Bifurcations of a polycycle formed by two separatrix loops of a non-rough saddle of a dynamical system with central symmetry

A family of smooth dynamical systems defined on the plane and depending on a two-dimensional parameter varying in a neighborhood of zero is considered. All systems of the family are assumed to be invariant under a symmetry transformation about the origin. At zero value of the parameter, the dynamical system has the simplest non-rough saddle, both outgoing separatrixes of which go to the same saddle, forming two loops. The polycycle “eight”, consisting of the loops, is an attractor of this system. It has a neighborhood $U$, at the boundary points of which all trajectories of systems of the family with parameters close to zero enter $U$. Under the condition of general position, bifurcations in the neighborhood $U$ of the polycycle are described when the parameter changes. The values of the parameter in a small neighborhood of zero, for which the system is non-rough in $U$, form five smooth curves entering the origin, dividing this neighborhood into connected components, for values of the parameter from which the systems of the family are rough.
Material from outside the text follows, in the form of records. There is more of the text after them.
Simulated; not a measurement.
{"formula": "BaPdP", "space_group": "P2_1/c", "property": "Bader charges", "method": {"name": "r²SCAN+rVV10, with Bader's analysis of the density", "program": "our DFT code", "known_error": "In our tests on over 100 crystals, our DFT code's and VASP's mean charges of an element differed by 0.01 e in the median, and by about 0.3 e at most, in perchlorates, where our DFT code's match a calculation with all the electrons."}, "notes": ["A Bader charge is not an oxidation state: in a salt it's usually smaller, and in an alloy it also counts how the atoms share the space.", "Our own script averages the atoms' charges, and gives any maximum of the density on a bond between two like atoms of a non-metal or metalloid to those atoms."], "caution": "The crystal's structure or ground state is in some doubt; see the notes after the results.", "structure": {"cell": {"a": 6.209, "b": 7.78, "c": 7.862, "beta": 128.26}, "sites": [["Ba", "4e", 0.1295, 0.0189, 0.3178], ["Pd", "4e", 0.5002, 0.623, 0.38], ["P", "4e", 0.4258, 0.6741, 0.6378]], "relaxed_in": "r²SCAN+rVV10", "starting_structure": "a calculated one from the Materials Project"}, "values": {"mean_charges_e": {"Ba": 1.3, "Pd": -0.47, "P": -0.83}, "mean_basin_volumes_Å3": {"Ba": 27.4, "Pd": 22.2, "P": 25.0}}, "ground_state": {"method": "r²SCAN+rVV10", "program": "our DFT code", "energy_above_hull_meV_per_atom": 9, "magnetic_order": "none"}, "notes_on_the_results": {"notes": ["The remaining notes are on the crystal's structure and ground state.", "The crystal lies 9 meV per atom above another structure of this formula, one built by analogy with a form of BaPtP, in space group P2_13.", "In r²SCAN+rVV10, a gap as narrow as this crystal's is often half the real one, or less."]}, "run_times": {"this_property": ["Our DFT code, r²SCAN+rVV10 single point with Bader charges (12 atoms, 126 k-points): 18 s on 16 vCPUs (Intel Xeon)."]}}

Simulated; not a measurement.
{"formula": "Y2FeIr2", "space_group": "Immm", "property": "altermagnetism and spin splitting", "method": {"name": "r²SCAN", "program": "dft", "known_error": "Its classing of a given order agreed with a second analysis for all 137 antiferromagnets in our tests, so it is as sure as the calculated order and structure."}, "notes": ["The values leave out spin–orbit coupling.", "The remaining notes are on the crystal's structure and ground state.", "r²SCAN puts the magnetic metals Cr, Fe and Co too low in energy beside many of their compounds, so one that has been made can seem unstable, most of all where that element is among its competing phases.", "r²SCAN can give a metal moments that are too large, or that the real one lacks, and can choose the wrong order."], "caution": "The crystal's structure or ground state is in some doubt; see the notes after the results.", "values": {"is_altermagnet": false, "largest_spin_moment_within_a_sphere_μB": 3.06}, "structure": {"cell": {"a": 4.06, "b": 5.721, "c": 8.515}, "sites": [["Y", "4i", 0, 0, 0.296], ["Fe", "2b", 0, 0.5, 0.5], ["Ir", "4g", 0, 0.2646, 0]], "relaxed_in": "r²SCAN", "starting_structure": "a calculated one from the Alexandria database"}, "ground_state": {"method": "r²SCAN", "program": "dft", "energy_above_hull_meV_per_atom": 2, "magnetic_order": "antiferromagnetic"}, "notes_on_the_results": {"notes": ["In the calculated order, spins are parallel out to 4.06 Å, and opposed in half of the Fe–Fe pairs at 5.52 Å and in all at 5.72 Å. The real crystal's pattern can be another.", "It isn't an altermagnet, since a translation takes one spin's atoms to the other's, which makes the two spins' bands the same at every k-point. None of the orders that were searched is one.", "The remaining notes are on the crystal's structure and ground state.", "In its magnetic order, a distortion strains the crystal by up to 0.2%, which is averaged out in the structure that is given."]}}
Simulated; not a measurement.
{"formula": "TiO2", "space_group": "Pbcn", "property": "effective masses", "method": {"name": "r²SCAN without spin–orbit coupling or phonons, as the bare bands' conductivity masses, averaged over each edge's carriers at 300 K", "program": "The DFT code and BoltzTraP2 26.3.1", "known_error": "We have no test on bands as narrow as its electrons', whose masses depend strongly on the functional, and whose real carriers often hop as small polarons, while in our tests the holes' masses of nine semiconductors were 13% off HSE06's."}, "notes": ["A carrier's mass is the harmonic mean over directions.", "The distance to the next band is the least at one k-point, among the states within 0.1 eV of the edge.", "Coordinates of k are in the reciprocal axes of the conventional cell.", "The remaining notes are on the crystal's structure and ground state.", "A real form can lie above another if it is made at high pressure or temperature. DFT can also misrank two forms, as r²SCAN puts rutile above anatase, and hcp Co above bcc.", "In a wide-gap oxide of Ti, V, Nb, Ta, Mo or W, the gap in r²SCAN is typically 0 to 15% below the measured edge of absorption, by our tests."], "values": {"electron_mass_mₑ": 3.2, "electron_masses_by_direction_mₑ": {"along a": 2.6, "along c": 3.1, "along b": 4.5}, "electron_density_of_states_mass_mₑ": 7.7, "effective_density_of_conduction_states_at_300_K_per_cm3": 5.3e+20, "conduction_bottom_at": "zone-boundary point k = (0, 0, 0.5)", "distance_to_the_next_conduction_band_eV": 0.0, "hole_mass_mₑ": 1.6, "hole_masses_by_direction_mₑ": {"along a": 0.78, "along c": 3.0, "along b": 4.3}, "hole_density_of_states_mass_mₑ": 3.0, "effective_density_of_valence_states_at_300_K_per_cm3": 1.3e+20, "valence_top_at": "Γ", "distance_to_the_next_valence_band_eV": 0.0}, "measured": ["Measured on TiO2 (anatase, I41/amd): electron mass 1 m_e (smallest effective mass, slightly oxygen-deficient).", "Measured on TiO2 (anatase, I41/amd): electron mass 1 m_e (single crystal).", "Measured on TiO2 (anatase, I41/amd): electron mass 1 m_e (approximate).", "Measured on TiO2 (anatase, I41/amd): hole mass 0.8 m_e.", "Measured on TiO2 (anatase, I41/amd): hole mass 0.8 m_e (298 K)."], "structure": {"cell": {"a": 4.545, "b": 5.514, "c": 4.894}, "sites": [["Ti", "4c", 0, 0.1757, 0.25], ["O", "8d", 0.2289, 0.1182, 0.5809]], "relaxed_in": "r²SCAN", "starting_structure": "a measured one from the Crystallography Open Database"}, "ground_state": {"method": "r²SCAN", "program": "dft", "energy_above_hull_meV_per_atom": 8, "magnetic_order": "none"}, "notes_on_the_results": {"notes": ["Two bands meet at the conduction bottom.", "The remaining notes are on the crystal's structure and ground state.", "The crystal lies 8 meV per atom above another structure of this formula, a measured one (COD 7206075) in space group I4_1/amd."]}, "run_times": {"this_property": ["r²SCAN single point with band energies, 2 runs (12 atoms, 72 k-points): 8 s (bands at 138 k-points) and 16 s (bands at 84 k-points) on 4 vCPUs (AMD EPYC).", "r²SCAN single point with band energies, 4 runs (12 atoms, 72 k-points): from 4 s (bands at 277 k-points) to 5 s (bands at 320 k-points) on 16 vCPUs (AMD EPYC), summing to 18 s.", "BoltzTraP2, band interpolation and Boltzmann transport (12 atoms, 9 bands, 723 irreducible k-points): 40 s on 4 vCPUs (AMD EPYC).", "Together these used 9.1 vCPU-minutes."]}}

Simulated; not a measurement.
{"formula": "BiPd2Se3", "space_group": "P-3m1", "property": "Bader charges", "method": {"name": "r²SCAN, with Bader's analysis of the density", "program": "our DFT code", "known_error": "In our tests on over 100 crystals, our DFT code's and VASP's mean charges of an element differed by 0.01 e in the median, and by about 0.3 e at most, in perchlorates, where our DFT code's match a calculation with all the electrons."}, "notes": ["Sites are numbered by element in the order of the structure's list, and are given only where an element's atoms differ by 0.05 e or more.", "A Bader charge is not an oxidation state: in a salt it's usually smaller, and in an alloy it also counts how the atoms share the space.", "Our own script averages the atoms' charges, and gives any maximum of the density on a bond between two like atoms of a non-metal or metalloid to those atoms.", "Electrons between the atoms, as in an electride, count as an atom's unless the density has a maximum there.", "The values leave out spin–orbit coupling."], "structure": {"cell": {"a": 7.717, "c": 5.196}, "sites": [["Bi", "2d", "1/3", "2/3", 0.3674], ["Pd", "1a", 0, 0, 0], ["Pd", "3e", 0.5, 0, 0], ["Se", "6i", 0.1755, 0.8245, 0.7622]], "relaxed_in": "r²SCAN", "starting_structure": "a guess, made by putting other elements into a known structure and scaling its cell"}, "values": {"mean_charges_e": {"Bi": 0.81, "Pd": 0.1, "Se": -0.33}, "charges_of_unlike_sites_e": {"Pd1": 0.23, "Pd2": 0.05}, "mean_basin_volumes_Å3": {"Bi": 25.3, "Pd": 17.9, "Se": 24.3}}, "ground_state": {"method": "r²SCAN", "program": "our DFT code", "energy_above_hull_meV_per_atom": 59, "magnetic_order": "none"}, "run_times": {"this_property": ["Our DFT code, r²SCAN single point with Bader charges (12 atoms, 480 k-points): 20 s on 16 vCPUs (Intel Xeon)."]}}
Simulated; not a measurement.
{"formula": "YZr3N4", "space_group": "Cmmm", "property": "orbital make-up of the electronic states", "method": {"name": "r²SCAN, with Löwdin's projections of the states", "program": "our DFT code", "known_error": "In our tests on 61 crystals, our DFT code and VASP agreed within 0.05 eV on a centre and 1 point on a share nine times in ten, but another choice of orbitals often changes a share by 10 to 60% of itself, and typically moves a centre by 0.1 eV, or by 0.3 for an early metal's d and 0.7 for a metal's p."}, "notes": ["Our DFT code projects the states on free atoms' orbitals, made orthogonal by Löwdin's method, and our own script averages over energy, so counts and shares are approximate.", "A shell's centre is the mean energy of the middle 80% of its filled states, over all its element's atoms, and its marks are the means around their 10% and 90% points. Its count includes its share of the bonds, so a formally empty shell has one too.", "What a shell has below the lowest energy that is counted, as in the 2s bands of N, O and F, is left out, so its count can be short.", "Energies are from the Fermi level, and states are counted down to −12 eV. A shell may have gaps between its marks, so its centre is a mean and needn't be a level. Weight in a distant band can pull a mark far out, and the centre too.", "Densities of states are of both spins, and are converged to about 5%, except beside narrow peaks and in dips. Those at the Fermi level are averaged over about 0.1 eV, so beside a steep edge they take in its tail.", "The rest of the states lies in shells that aren't named, such as most elements' outer s, or in no orbital, as between the atoms. Most metals' empty p shells aren't projected on, so their neighbours' counts and shares take in part of that weight.", "The d shell of Y is wide enough to take in part of the neighbours' states, so its weight in the filled states and at the Fermi level can be too high."], "structure": {"cell": {"a": 6.589, "b": 9.304, "c": 3.284}, "sites": [["Y", "2a", 0, 0, 0], ["Zr", "2b", 0.5, 0, 0], ["Zr", "4f", 0.25, 0.25, 0.5], ["N", "4h", 0.2618, 0, 0.5], ["N", "4i", 0, 0.2554, 0]], "relaxed_in": "r²SCAN", "starting_structure": "a calculated one from the Alexandria database"}, "values": {"filled_shells": {"Y 4d": {"electrons_per_atom": 1.7, "centre_eV": -4.21, "lower_mark_eV": -6.3, "upper_mark_eV": -0.7}, "Zr 4d": {"electrons_per_atom": 2.4, "centre_eV": -4.2, "lower_mark_eV": -6.3, "upper_mark_eV": -0.6}, "N 2p": {"electrons_per_atom": 4.1, "centre_eV": -4.91, "lower_mark_eV": -6.3, "upper_mark_eV": -3.5}}, "states_at_the_fermi_level_per_eV_per_atom": 0.29, "mean_states_per_eV_per_atom_in_ranges_from_the_fermi_level": {"−1.5 to 0 eV": 0.19, "−0.3 to 0 eV": 0.25, "0 to 0.3 eV": 0.32, "0 to 1.5 eV": 0.38}, "shares_at_the_fermi_level_percent": {"Zr 4d": 68, "N 2p": 17, "Y 4d": 11, "the rest": 3}, "states_at_the_fermi_level_per_eV_per_atom_of_its_element": {"Y 4d": 0.26, "Zr 4d": 0.52, "N 2p": 0.096}}, "ground_state": {"method": "r²SCAN", "program": "our DFT code", "energy_above_hull_meV_per_atom": 22, "magnetic_order": "none"}, "notes_on_the_results": {"notes": ["Within 1.5 eV of the Fermi level the density of states, per eV and atom and averaged over about 0.1 eV, is highest (0.44) at the upper end of that range. Within 1.5 eV of the Fermi level it is lowest (0.12) at the lower end of that range."]}, "run_times": {"this_property": ["Our DFT code, r²SCAN single point with density of states (8 atoms, 539 k-points, 2,880-point k-mesh for the density of states): 14 s on 16 vCPUs (AMD EPYC)."]}}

For each component, the topological type of the corresponding dynamical systems in $U$ is described. In particular, the regions of the parameter are indicated for which the system has a single attractor in $U$ — a node, two attractors — a node and a cycle homotopic in $U$ to a polycycle, or two symmetric cycles homotopic in $U$ to loops from a polycycle, as well as three attractors — a node and two symmetric cycles.